Heb 6:1 is not parallel to II Jn 9. A very literal rendering of the Greek from Berry’s Interlinear reads:
Wherefore, having left the discourse [logon] of the beginning of the Christ, to the full growth we should go on; not again a foundation laying of repentance from dead works, and faith in God;
The word translated “doctrine” in Heb 6:1 is “logon”. The word for “doctrine in II Jn 9 is “didache”. The two words are not synonomous. “Logos” is a saying or word. “Didache” is the act of teaching or that which is taught.

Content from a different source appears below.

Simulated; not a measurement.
{"formula": "Mg3RuRh2In3", "space_group": "P-62m", "property": "plasma frequency and Fermi velocity", "method": {"name": "r²SCAN", "program": "The DFT code and BoltzTraP2 26.3.1", "known_error": "In our tests on 28 metals, its plasma frequencies missed the measured ones by 13% in the median and were mostly too high, most of all in the magnets Fe and FeSn, at 1.7 and 2.6 times the measured."}, "notes": ["BoltzTraP2 interpolated the bands from 285 irreducible k-points. The sums over the Fermi surface are at 300 K, without spin–orbit coupling. The plasma frequency is Drude's, unscreened. All electrons are taken to have one mean free path λ, which isn't calculated. Correlations that make electrons heavier are left out."], "values": {"plasma_frequency_eV": 4.36, "rms_fermi_velocity_1e5_m_per_s": 5.88, "resistivity_times_mean_free_path_1e-16_ohm_m2": 15.6, "lowest_plasma_frequency_eV": 3.79, "highest_plasma_frequency_eV": 4.62, "resistivity_times_mean_free_path_along_best_axis_1e-16_ohm_m2": 14.1, "resistivity_times_mean_free_path_along_worst_axis_1e-16_ohm_m2": 19.5}, "structure": {"cell": {"a": 7.633, "c": 3.18}, "sites": [["Mg", "3f", 0.3841, 0, 0], ["Ru", "1a", 0, 0, 0], ["Rh", "2d", "1/3", "2/3", 0.5], ["In", "3g", 0.7129, 0, 0.5]], "relaxed_in": "r²SCAN", "starting_structure": "a calculated one from the Alexandria database"}, "ground_state": {"method": "r²SCAN", "program": "dft", "energy_above_hull_meV_per_atom": 110, "magnetic_order": "none"}, "notes_on_the_results": {"notes": ["The plasma frequency is 4.62 eV in the ab plane and 3.79 along c, with a root mean square of 4.36. On their own k-mesh, these sums have 0.38 states per eV and atom at the Fermi level.", "The resistivity times λ is 14.1 × 10⁻¹⁶ Ω m² in the ab plane and 19.5 along c, with a harmonic mean of 15.6."]}, "run_times": {"this_property": ["r²SCAN single point with band energies, 2 runs (9 atoms, 300 k-points): 26 s (bands at 132 k-points) and 46 s (bands at 56 k-points) on 4 vCPUs (Intel Xeon).", "r²SCAN single point with band energies, 3 runs (9 atoms, 300 k-points): from 12 s to 27 s (both of those: bands at 320 k-points) on 16 vCPUs, summing to 54 s.", "BoltzTraP2, band interpolation and Boltzmann transport, 3 runs (9 atoms, 6 bands): from 5 s (56 irreducible k-points) to 8 s (285 irreducible k-points) on 4 vCPUs (AMD EPYC), summing to 19 s.", "Together these used 20 vCPU-minutes."]}}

Here are how some other versions render Heb 6:1
ASV ¶Wherefore leaving the doctrine of the first principles of Christ, let us press on unto perfection; not laying again a foundation of repentance from dead works, and of faith toward God,
BBE ¶For this reason let us go on from the first things about Christ to full growth; not building again that on which it is based, that is, the turning of the heart from dead works, and faith in God,
CJB Therefore, leaving behind the initial lessons about the Messiah, let us go on to maturity, not laying again the foundation of turning from works that lead to death, trusting God,
DBY Wherefore, leaving the word of the beginning of the Christ, let us go on to what belongs to full growth, not laying again a foundation of repentance from dead works and faith in God,
NASU Therefore leaving the elementary teaching about the Christ, let us press on to maturity, not laying again a foundation of repentance from dead works and of faith toward God,
NIV Therefore let us leave the elementary teachings about Christ and go on to maturity, not laying again the foundation of repentance from acts that lead to death, and of faith in God,
If you look at the above translations, the BBE, CJB, NIV and NASU all use the phrase “about Christ” in Heb 6:1. That translation would be much more friendly to my understanding of II Jn 9 (the teaching about Christ) than the KJV’s rendering of Heb 6:1 that you quoted.

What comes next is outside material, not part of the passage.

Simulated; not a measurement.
{"formula": "BaMgNiF6", "space_group": "P-31c", "property": "refractive index and optical absorption", "method": {"name": "r²SCAN+U by independent particles, moved to HSE06's gap, without excitons, local fields, phonons or spin–orbit coupling", "program": "dft", "known_error": "We have no test on magnets, and in our tests on 54 other crystals with direct gaps over 1.2 eV, it missed the refractive index measured below the gap by 3% on average."}, "notes": ["In a magnet one shift for all transitions is crude, and those within an ion's own shell, which colour many such crystals, are missing.", "The onsets share the error of HSE06's gap. In our tests on 44 magnetic insulators of 3d metals, HSE06 missed the measured gap, mostly an edge of absorption, by 0.7 eV on average, and was usually too wide.", "The remaining notes are on the crystal's structure and ground state.", "In our tests on five chlorides and bromides, the gap in r²SCAN with a U was up to 1.5 eV too narrow. We have tested no fluoride, whose gap may be several eV too narrow.", "r²SCAN+U can choose the wrong magnetic order, or give one to a crystal that really has none."], "caution": "The crystal's structure or ground state is in some doubt; see the notes after the results.", "structure": {"cell": {"a": 5.296, "c": 11.162}, "sites": [["Ba", "2b", 0, 0, 0], ["Mg", "2c", "1/3", "2/3", 0.25], ["Ni", "2d", "2/3", "1/3", 0.25], ["F", "12i", 0.0032, 0.3791, 0.1502]], "relaxed_in": "r²SCAN+U (U = 2.4 eV on Ni)", "starting_structure": "a calculated one from the Alexandria database"}, "values": {"refractive_index_at_long_wavelengths": 1.45, "electronic_permittivity": 2.11, "refractive_index_at_589_nm": 1.46, "birefringence_at_long_wavelengths": 0.003, "birefringence_at_589_nm": 0.003, "abbe_number": 88, "onset_of_direct_absorption_at_1_per_μm_eV": 6.6, "onset_above_band_gap_eV": 0.03, "onset_of_direct_absorption_at_10_per_μm_eV": 8.25, "direct_absorption_at_589_nm_per_μm": 0, "efficiency_of_an_ideal_solar_cell_0.5_μm_thick_by_direct_absorption_percent": 0.0}, "ground_state": {"method": "r²SCAN+U", "program": "dft", "energy_above_hull_meV_per_atom": 28, "magnetic_order": "ferromagnetic", "kind_of_order_is_decided_in_this_method": false}, "notes_on_the_results": {"notes": ["Every transition is moved up by 1.09 eV, which makes the least direct gap 6.57 eV, as in HSE06. That is also its band gap.", "The transition across r²SCAN+U's least direct gap, at M, is weak: its Kane energy 2|p|²/m is 0.02 eV, as a mean over polarisations (0.02 across c and 0.04 along c). That is summed over the 2 transitions within about 0.03 eV of the lowest. No transition at that point up to 3.0 eV higher has a mean Kane energy of 1 eV.", "The polarisations' onsets lie close together: their spread, from where one reaches 1 per μm to where all do, is 0.06 eV.", "Up to 14 eV, the mean ε₂, smoothed, has peaks of 0.79 at 8.4 eV, 1.1 at 10.1 eV, 1.6 at 11.2 eV and 1.7 at 13.4 eV.", "The remaining notes are on the crystal's structure and ground state.", "The magnetic order is undecided, since the lowest states are too close to rank with confidence."]}, "run_times": {"this_property": ["HSE06 single point with band energies (18 atoms, 32 k-points, bands at 2 k-points, spin-polarised): 63 s on 16 vCPUs (AMD EPYC).", "r²SCAN+U single point with independent-particle optics, 2 runs (18 atoms, 196 k-points, spin-polarised): 30 s (1 k-point for the optics, 56 empty bands) and 9.2 min (77 empty bands) on 16 vCPUs (AMD EPYC).", "Together these used 2.9 vCPU-hours."]}}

In Heb 6:1 there are certainly more things than just Christ. However, Heb 6:1 identifies the context as the first teachings about Christ and that certainly includes faith and repentance. The problem that I see with understanding II Jn 9 to include mercy is that it has to be read into the text. What the text says is “Whosoever goeth onward and abideth not in the teaching of Christ, hath not God”. There is no provision for mercy in this statement if you understand it to mean “the teaching Christ gave”. You are either obedient or else you are outside of God. There is no middle ground. You could theoretically ask God to forgive you, but the effect of the prayer would only last until you sinned by commission, omission, or ignorance. Should you stand before God unexpectedly and before you had a chance to ask for forgiveness, your status would be the sad state of being without God. Such a state of affairs is not what the Bible describes about God, but it is the logical outcome if II Jn 9 is understood to mean the teaching from Christ.